TEXT SEGMENT ->
####################

Chapter 7. Primary test scenarios 125
If using WebSphere is not an option, this functionality can be implemented in
other ways. For example, it can also be implemented by using DB2 Tables.
However, in this case the control and responsibility for transaction (message)
delivery and staging rests with the user. We tested this type of methodology here
in Scenario 2, as an example.
In this test we read the transactions (messages), that performed either inserts or
updates to the data warehouse tables, from a DB2 staging table. We applied
them to the data warehouse star schema tables by using continuously running
SQL stored procedures (SP). We used one SQL SP to read the update/insert
records from the customer dimension staging table and make the appropriate
change to the data warehouse customer dimension table. We used another SP
to read the insert records from the fact-item staging table and insert the records
into the data warehouse fact-item table. As with all the test scenarios, we also
had the continuously running query workload executing concurrently with the
data warehouse update workloads.
7.2.1 Test definition
The test here is to demonstrate that DB2 tables can support continuous update
of the data warehouse along with a concurrent continuously running query
workload. We measured the impact of both the update streams and the query
streams in terms of throughput, and watched how that throughput would change
as we varied the commit count and the isolation level. We then analyzed the test
results to see if we could achieve a good balance that between the impact to the
throughput while applying the realtime update workload and the impact to the
continuously running query workload.
The test consisted of several baseline and test-runs. The baseline runs were to
obtain a base elapsed time for the query workload, while running without any
concurrent data warehouse updates. We also developed base update workloads
to obtain base elapsed times, without any concurrent running query workload.
One thing to note about the query times is that some of the queries are sensitive
to the size of the database and, as a result of adding data to the fact table, the
times will increase during a run due to having to read a greater volume of data.

####################

TASK STATEMENT ->
Using the text on continuous update of a data warehouse from DB2 staging tables, answer these short questions.
(a) When DB2 tables are used instead of WebSphere, with whom does the control and responsibility for transaction delivery and staging rest?
(b) Which two settings were varied to watch how the throughput would change?
(c) What were the baseline runs meant to obtain for the query workload?

####################

Simulation summary

| formula | space group | system | functional | remark | result |
|---|---|---|---|---|---|
| CuSn4 | #68 | - | PBEsol | - | DOS within ~0.2 eV of E_F 0.431 states/eV per atom; Hill shear modulus 17.63 GPa; Young's modulus (Voigt–Reuss–Hill average) 48.29 GPa; ν (Hill average) 0.369; longitudinal wave velocity of the polycrystalline aggregate 3.332 km s⁻¹; aggregate shear-wave velocity V_S 1.517 km s⁻¹ |
| HfTaV2Si4 | Pmmm | - | PW91 | - | DOS within ~0.2 eV of E_F 0.619 states/eV per atom |
| C4MoSi3 | #156 | shear strain of +4.5% between the [11-20] and [1-100] directions | GFN1-xTB (tight binding) | - | DOS within ~0.2 eV of E_F 0.409 states/eV per atom; elastic strain energy 6.478 meV atom⁻¹; shearing stress 4.061 GPa |
| ordered Sc0.5Ga0.5N | #123 | in the ScInN2 lattice | r²SCAN | doubtful | DOS within ~0.2 eV of E_F 0.043 states/eV per atom |
| BGaSbTi6 | #174 | - | r²SCAN | - | DOS within ~0.2 eV of E_F 0.602 states/eV per atom |
| MoSSe3Ta | #156 | - | LDA | - | DOS within ~0.2 eV of E_F 0.443 states/eV per atom |
| CuNi3In2 | P-6m2 | +1% biaxial strain in the (0001) plane | SCAN | - | DOS within ~0.2 eV of E_F 0.451 states/eV per atom |
| Ca2BiTaO6 | P4/mmm | - | PBEsol | - | DOS within ~0.2 eV of E_F 0.097 states/eV per atom |
| C3GeSi3Sn | #8 | - | PBEsol | - | DOS within ~0.2 eV of E_F 0.135 states/eV per atom |
| hexagonal close-packed Ti | - | (0001) plane strained biaxially by +0.5% | r²SCAN | - | DOS within ~0.2 eV of E_F 0.906 states/eV per atom; average Fermi velocity 3.168 10⁵ m/s; elastic strain energy 0.578 meV atom⁻¹; ⟨σ_∥⟩ (tension positive) 1.089 GPa |
| CSnTaV | #25 | 10 GPa | r²SCAN | - | DOS within ~0.2 eV of E_F 0.467 states/eV per atom |
| C3GeSi4 | #38 | - | MS2 | - | DOS within ~0.2 eV of E_F 0.097 states/eV per atom |
| In2NP | #187 | - | r²SCAN | doubtful | DOS within ~0.2 eV of E_F 0.111 states/eV per atom |
| ordered Ta0.5Nb0.5Co3 | #187 | - | PBEsol | - | DOS within ~0.2 eV of E_F 0.939 states/eV per atom |
| MoRu3 | #187 | +3% axial strain in the [11-20] direction | r²SCAN | - | DOS within ~0.2 eV of E_F 0.930 states/eV per atom; average Fermi velocity 4.765 10⁵ m/s |
| CuMn3Zn4 | #65 | shear strain of +3.6% between the [010] and [001] directions | PBEsol | - | DOS within ~0.2 eV of E_F 0.659 states/eV per atom; spin polarization near the Fermi level -46.50 %; maximum atom-resolved spin moment 2.725 Bohr magnetons; elastic strain energy 3.449 meV atom⁻¹; shearing stress 2.446 GPa |
| ordered TaAs0.5P0.5 | #44 | (001) plane strained biaxially by -3% | PBE | - | DOS within ~0.2 eV of E_F 0.133 states/eV per atom; elastic strain energy 34.41 meV atom⁻¹; ⟨σ_∥⟩ (tension positive) -11.10 GPa |
| Cu6PtRh | #187 | (10-10) plane strained biaxially by +2% | PBE | - | DOS within ~0.2 eV of E_F 0.561 states/eV per atom; elastic strain energy 5.053 meV atom⁻¹; ⟨σ_∥⟩ (tension positive) 3.271 GPa |
| Bi2CdGe | #122 | - | LDA | doubtful | DOS within ~0.2 eV of E_F 0.127 states/eV per atom |
| AlBNP | P3m1 | - | LDA | - | DOS within ~0.2 eV of E_F 0.205 states/eV per atom |
| Al4Pd | #68 | - | PBEsol | doubtful | DOS within ~0.2 eV of E_F 0.369 states/eV per atom |
| Ag5HfSn2 | #25 | (100) plane strained biaxially by -1% | PBEsol | - | DOS within ~0.2 eV of E_F 0.434 states/eV per atom; elastic strain energy 1.870 meV atom⁻¹; ⟨σ_∥⟩ (tension positive) -1.588 GPa |
| Fe4RhCo3 | P4/mmm | - | r²SCAN | - | DOS within ~0.2 eV of E_F 0.459 states/eV per atom; spin polarization near the Fermi level -41.67 %; maximum atom-resolved spin moment 3.187 Bohr magnetons |
| HfN | F-43m | +1.2% biaxial strain in the (001) plane | PW91 | - | DOS within ~0.2 eV of E_F 0.333 states/eV per atom; average Fermi velocity 7.245 10⁵ m/s; elastic strain energy 3.872 meV atom⁻¹; ⟨σ_∥⟩ (tension positive) 3.533 GPa |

####################

ANSWER TO THIS TASK ->
(a) The user.
(b) The commit count and the isolation level.
(c) A base elapsed time, while running without any concurrent data warehouse updates.